Below are several records. Retype exactly those lines running from the one with "Relaxed structures: CoPd3Pt3" through the one with "CoPd3Pt3 (R3m), spins ferromagnetic, relaxed", end lines included, and no others.

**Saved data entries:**
════════════════

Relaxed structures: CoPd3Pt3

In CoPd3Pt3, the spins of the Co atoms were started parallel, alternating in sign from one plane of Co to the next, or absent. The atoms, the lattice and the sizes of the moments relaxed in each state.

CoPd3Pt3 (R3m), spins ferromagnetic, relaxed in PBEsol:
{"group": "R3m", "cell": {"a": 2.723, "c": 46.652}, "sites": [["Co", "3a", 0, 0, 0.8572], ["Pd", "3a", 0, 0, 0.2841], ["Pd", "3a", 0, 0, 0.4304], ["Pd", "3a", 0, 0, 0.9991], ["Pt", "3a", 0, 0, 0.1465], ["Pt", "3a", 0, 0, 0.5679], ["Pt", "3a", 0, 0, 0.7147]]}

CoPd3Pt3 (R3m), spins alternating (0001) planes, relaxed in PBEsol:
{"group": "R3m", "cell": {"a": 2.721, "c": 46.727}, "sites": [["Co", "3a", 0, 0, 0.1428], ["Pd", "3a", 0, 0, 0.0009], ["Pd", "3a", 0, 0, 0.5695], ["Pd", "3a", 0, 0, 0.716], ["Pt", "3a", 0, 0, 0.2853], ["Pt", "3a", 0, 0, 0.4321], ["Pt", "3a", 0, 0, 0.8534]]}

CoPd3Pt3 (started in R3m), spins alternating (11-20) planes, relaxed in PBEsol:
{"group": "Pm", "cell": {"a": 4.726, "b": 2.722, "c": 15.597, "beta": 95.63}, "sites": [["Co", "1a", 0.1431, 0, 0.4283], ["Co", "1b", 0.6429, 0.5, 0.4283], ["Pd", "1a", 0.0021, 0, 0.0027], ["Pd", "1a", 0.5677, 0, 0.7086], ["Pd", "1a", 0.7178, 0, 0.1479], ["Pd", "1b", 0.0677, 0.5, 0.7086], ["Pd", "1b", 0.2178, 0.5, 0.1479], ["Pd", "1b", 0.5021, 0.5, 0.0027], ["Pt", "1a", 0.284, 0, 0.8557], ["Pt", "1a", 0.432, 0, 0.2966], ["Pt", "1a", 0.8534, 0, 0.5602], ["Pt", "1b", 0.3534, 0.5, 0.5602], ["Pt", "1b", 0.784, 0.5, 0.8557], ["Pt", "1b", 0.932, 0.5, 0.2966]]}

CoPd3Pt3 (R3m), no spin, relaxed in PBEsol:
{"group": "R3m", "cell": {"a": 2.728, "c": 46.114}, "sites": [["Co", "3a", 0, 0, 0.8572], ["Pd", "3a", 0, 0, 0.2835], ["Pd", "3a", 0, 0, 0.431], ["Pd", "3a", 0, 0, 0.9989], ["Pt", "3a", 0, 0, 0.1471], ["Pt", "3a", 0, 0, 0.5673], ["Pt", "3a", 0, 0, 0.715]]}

════════════════

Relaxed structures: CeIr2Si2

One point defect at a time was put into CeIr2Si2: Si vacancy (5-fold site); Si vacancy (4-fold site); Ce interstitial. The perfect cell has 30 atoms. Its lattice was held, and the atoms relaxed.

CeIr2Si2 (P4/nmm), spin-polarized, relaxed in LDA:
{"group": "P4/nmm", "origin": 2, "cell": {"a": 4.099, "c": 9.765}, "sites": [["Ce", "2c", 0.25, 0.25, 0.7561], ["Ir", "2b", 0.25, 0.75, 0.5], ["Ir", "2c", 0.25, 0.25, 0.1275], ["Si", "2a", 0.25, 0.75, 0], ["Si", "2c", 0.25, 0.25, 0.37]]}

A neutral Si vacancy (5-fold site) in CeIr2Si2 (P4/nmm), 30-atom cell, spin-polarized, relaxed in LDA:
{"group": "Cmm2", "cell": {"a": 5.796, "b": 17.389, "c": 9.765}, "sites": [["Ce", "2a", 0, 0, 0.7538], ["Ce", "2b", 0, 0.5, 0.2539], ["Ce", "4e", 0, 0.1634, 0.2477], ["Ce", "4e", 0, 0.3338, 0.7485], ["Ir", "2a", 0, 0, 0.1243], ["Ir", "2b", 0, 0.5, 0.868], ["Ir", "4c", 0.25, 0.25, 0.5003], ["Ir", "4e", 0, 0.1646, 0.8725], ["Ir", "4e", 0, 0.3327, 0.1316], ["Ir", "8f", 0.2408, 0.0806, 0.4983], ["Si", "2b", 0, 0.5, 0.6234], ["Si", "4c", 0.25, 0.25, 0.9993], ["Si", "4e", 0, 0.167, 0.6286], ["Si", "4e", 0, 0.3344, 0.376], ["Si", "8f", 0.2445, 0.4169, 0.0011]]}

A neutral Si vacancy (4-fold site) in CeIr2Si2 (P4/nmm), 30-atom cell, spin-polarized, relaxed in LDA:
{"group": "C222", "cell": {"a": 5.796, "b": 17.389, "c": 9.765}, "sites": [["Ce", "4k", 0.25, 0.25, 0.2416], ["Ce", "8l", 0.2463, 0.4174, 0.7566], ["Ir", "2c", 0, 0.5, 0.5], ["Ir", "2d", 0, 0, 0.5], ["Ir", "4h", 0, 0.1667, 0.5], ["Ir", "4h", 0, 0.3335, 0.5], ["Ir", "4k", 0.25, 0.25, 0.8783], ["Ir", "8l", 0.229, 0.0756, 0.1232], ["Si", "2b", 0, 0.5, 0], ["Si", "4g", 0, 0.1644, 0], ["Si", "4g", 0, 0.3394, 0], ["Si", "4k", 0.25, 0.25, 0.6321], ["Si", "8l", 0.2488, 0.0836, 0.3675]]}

════════════════

**EXPECTED ANSWER:**
Relaxed structures: CoPd3Pt3

In CoPd3Pt3, the spins of the Co atoms were started parallel, alternating in sign from one plane of Co to the next, or absent. The atoms, the lattice and the sizes of the moments relaxed in each state.

CoPd3Pt3 (R3m), spins ferromagnetic, relaxed in PBEsol:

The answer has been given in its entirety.